## Directions for this task
Below are some records. Print exactly the lines between the one holding "DFT results" and the one holding "With the study", inclusive, and nothing else.

## Record excerpts

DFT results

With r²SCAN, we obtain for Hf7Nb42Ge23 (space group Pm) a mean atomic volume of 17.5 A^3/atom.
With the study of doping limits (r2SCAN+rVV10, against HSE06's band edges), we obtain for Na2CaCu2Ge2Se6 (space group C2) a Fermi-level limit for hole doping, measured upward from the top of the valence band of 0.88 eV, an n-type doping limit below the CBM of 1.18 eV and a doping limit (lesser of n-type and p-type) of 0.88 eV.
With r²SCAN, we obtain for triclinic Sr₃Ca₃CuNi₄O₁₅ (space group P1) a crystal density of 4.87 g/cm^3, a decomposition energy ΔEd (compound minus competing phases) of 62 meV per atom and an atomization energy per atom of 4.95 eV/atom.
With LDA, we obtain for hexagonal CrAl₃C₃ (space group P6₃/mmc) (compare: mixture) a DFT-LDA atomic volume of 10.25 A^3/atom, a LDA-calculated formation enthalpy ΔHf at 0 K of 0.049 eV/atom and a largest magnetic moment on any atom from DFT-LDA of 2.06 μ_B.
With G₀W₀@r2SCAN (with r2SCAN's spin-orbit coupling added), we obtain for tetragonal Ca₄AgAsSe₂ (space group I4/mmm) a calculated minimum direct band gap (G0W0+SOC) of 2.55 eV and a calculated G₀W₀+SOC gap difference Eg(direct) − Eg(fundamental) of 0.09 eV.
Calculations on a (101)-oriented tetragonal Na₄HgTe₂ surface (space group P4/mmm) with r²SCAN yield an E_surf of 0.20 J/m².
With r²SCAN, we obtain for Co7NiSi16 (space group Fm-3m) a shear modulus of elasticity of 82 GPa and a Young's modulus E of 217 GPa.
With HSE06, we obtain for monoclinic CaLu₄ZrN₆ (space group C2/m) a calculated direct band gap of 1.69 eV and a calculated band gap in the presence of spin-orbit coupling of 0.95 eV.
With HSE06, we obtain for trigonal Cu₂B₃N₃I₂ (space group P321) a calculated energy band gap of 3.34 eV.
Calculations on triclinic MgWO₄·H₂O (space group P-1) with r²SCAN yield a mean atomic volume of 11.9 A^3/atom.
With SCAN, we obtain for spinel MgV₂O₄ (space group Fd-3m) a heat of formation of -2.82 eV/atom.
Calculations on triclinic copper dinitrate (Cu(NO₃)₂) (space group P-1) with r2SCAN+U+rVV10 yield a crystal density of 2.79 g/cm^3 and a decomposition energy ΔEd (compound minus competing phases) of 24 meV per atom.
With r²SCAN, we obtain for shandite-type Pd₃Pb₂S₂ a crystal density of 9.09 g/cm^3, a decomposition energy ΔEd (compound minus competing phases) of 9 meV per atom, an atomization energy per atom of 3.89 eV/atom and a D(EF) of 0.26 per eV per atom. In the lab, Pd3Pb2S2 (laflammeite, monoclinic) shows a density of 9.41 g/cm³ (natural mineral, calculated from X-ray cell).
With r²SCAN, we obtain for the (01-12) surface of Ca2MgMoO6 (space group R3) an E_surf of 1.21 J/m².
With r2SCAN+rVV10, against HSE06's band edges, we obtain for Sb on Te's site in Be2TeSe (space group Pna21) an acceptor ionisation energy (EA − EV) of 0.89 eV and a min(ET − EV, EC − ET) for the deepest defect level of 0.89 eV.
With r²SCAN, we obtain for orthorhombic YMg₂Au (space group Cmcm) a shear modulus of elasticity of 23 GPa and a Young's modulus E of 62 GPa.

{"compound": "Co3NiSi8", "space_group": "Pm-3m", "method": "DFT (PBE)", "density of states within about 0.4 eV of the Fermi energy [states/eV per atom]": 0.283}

...

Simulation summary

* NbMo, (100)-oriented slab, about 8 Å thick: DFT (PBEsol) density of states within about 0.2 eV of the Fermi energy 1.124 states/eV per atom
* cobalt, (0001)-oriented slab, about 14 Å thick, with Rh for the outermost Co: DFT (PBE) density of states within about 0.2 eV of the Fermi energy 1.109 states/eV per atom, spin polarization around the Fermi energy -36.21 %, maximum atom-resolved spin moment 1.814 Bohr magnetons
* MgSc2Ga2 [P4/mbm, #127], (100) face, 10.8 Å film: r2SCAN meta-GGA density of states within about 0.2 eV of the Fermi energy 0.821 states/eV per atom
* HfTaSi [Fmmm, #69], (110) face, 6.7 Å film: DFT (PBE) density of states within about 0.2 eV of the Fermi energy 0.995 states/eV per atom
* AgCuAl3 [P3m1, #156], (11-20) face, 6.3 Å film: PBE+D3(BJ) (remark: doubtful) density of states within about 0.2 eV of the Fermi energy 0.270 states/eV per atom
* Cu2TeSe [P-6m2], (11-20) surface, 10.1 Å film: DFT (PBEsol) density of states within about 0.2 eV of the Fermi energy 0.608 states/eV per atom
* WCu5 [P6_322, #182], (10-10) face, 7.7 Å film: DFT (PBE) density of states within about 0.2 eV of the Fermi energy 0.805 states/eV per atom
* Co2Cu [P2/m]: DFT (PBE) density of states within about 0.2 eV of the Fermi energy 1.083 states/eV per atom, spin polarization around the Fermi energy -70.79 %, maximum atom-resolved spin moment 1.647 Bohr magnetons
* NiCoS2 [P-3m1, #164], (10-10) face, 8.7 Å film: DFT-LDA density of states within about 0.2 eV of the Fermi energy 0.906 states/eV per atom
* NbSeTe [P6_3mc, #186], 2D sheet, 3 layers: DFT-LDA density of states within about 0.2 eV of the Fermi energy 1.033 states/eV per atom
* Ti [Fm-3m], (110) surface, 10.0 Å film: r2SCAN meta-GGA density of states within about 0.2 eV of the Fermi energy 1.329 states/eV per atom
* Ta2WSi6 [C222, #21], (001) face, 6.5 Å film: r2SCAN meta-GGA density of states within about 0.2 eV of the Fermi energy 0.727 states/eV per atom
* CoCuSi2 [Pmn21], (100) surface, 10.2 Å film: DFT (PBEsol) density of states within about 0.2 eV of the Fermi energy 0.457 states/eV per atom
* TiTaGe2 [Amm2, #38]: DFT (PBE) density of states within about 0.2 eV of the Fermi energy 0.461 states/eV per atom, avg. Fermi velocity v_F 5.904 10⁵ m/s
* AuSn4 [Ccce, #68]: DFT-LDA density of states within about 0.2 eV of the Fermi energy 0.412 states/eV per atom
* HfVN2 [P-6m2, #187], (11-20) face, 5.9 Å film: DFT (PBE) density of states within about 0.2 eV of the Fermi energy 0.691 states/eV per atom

--

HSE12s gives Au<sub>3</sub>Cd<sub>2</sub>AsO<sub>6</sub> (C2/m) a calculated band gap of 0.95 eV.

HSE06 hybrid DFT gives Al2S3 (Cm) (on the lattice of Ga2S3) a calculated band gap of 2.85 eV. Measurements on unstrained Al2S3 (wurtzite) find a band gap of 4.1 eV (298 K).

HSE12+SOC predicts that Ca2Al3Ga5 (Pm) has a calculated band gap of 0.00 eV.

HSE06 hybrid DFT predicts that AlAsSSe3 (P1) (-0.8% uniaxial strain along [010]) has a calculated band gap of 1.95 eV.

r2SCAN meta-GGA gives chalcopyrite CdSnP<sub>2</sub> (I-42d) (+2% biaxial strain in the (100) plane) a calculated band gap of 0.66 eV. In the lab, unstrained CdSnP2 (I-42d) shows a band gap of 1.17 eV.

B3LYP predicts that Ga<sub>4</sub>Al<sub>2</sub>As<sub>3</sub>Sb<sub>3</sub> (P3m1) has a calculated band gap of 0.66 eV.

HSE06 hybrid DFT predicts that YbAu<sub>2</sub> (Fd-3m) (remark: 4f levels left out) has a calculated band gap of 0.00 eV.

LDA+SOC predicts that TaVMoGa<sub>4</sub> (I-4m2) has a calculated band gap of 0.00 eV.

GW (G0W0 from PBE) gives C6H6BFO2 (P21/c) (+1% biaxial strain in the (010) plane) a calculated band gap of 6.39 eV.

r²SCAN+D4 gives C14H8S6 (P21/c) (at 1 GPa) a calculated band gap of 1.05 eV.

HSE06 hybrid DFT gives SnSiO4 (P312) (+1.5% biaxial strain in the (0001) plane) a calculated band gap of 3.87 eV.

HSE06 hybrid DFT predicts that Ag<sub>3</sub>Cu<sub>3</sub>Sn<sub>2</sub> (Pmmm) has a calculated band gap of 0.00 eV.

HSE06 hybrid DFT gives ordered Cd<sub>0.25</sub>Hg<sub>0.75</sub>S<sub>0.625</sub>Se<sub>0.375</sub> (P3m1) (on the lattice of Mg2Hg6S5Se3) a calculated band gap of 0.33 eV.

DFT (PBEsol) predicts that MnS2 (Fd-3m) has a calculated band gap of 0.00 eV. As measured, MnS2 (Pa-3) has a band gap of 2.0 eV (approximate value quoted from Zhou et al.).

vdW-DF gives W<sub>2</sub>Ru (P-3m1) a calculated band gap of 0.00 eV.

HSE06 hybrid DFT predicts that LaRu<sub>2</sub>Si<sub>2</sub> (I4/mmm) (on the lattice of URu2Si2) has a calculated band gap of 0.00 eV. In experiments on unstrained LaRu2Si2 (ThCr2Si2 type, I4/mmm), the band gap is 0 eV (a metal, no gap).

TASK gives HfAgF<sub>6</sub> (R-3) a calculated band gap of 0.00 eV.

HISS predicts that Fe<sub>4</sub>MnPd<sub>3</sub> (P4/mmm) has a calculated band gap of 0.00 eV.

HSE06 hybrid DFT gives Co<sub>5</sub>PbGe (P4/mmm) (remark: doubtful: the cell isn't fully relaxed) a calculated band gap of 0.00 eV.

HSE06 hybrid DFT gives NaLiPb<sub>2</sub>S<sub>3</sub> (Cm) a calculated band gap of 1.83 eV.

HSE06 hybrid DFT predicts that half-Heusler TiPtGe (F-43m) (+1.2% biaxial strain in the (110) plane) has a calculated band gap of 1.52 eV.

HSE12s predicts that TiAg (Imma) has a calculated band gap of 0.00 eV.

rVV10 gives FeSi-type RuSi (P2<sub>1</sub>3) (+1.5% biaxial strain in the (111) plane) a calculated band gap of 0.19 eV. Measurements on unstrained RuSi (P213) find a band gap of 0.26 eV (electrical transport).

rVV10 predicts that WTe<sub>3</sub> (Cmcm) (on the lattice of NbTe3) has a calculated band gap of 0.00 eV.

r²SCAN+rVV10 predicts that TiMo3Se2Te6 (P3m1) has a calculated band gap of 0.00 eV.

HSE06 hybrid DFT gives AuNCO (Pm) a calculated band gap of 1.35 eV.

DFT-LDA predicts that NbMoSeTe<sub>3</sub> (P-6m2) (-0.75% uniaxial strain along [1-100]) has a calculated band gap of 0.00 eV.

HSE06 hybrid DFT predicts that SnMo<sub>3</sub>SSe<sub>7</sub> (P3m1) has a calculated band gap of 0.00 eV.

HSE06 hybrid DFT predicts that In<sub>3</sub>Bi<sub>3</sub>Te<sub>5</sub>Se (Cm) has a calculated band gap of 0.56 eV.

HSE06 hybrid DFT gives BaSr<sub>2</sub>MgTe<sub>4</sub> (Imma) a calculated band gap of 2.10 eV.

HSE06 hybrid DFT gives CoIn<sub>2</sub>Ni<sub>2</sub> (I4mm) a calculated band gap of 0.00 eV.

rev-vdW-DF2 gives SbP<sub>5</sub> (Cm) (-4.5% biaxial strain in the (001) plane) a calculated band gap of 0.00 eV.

## The answer
DFT results

With r²SCAN, we obtain for Hf7Nb42Ge23 (space group Pm) a mean atomic volume of 17.5 A^3/atom.
With the study of doping limits (r2SCAN+rVV10, against HSE06's band edges), we obtain for Na2CaCu2Ge2Se6 (space group C2) a Fermi-level limit for hole doping, measured upward from the top of the valence band of 0.88 eV, an n-type doping limit below the CBM of 1.18 eV and a doping limit (lesser of n-type and p-type) of 0.88 eV.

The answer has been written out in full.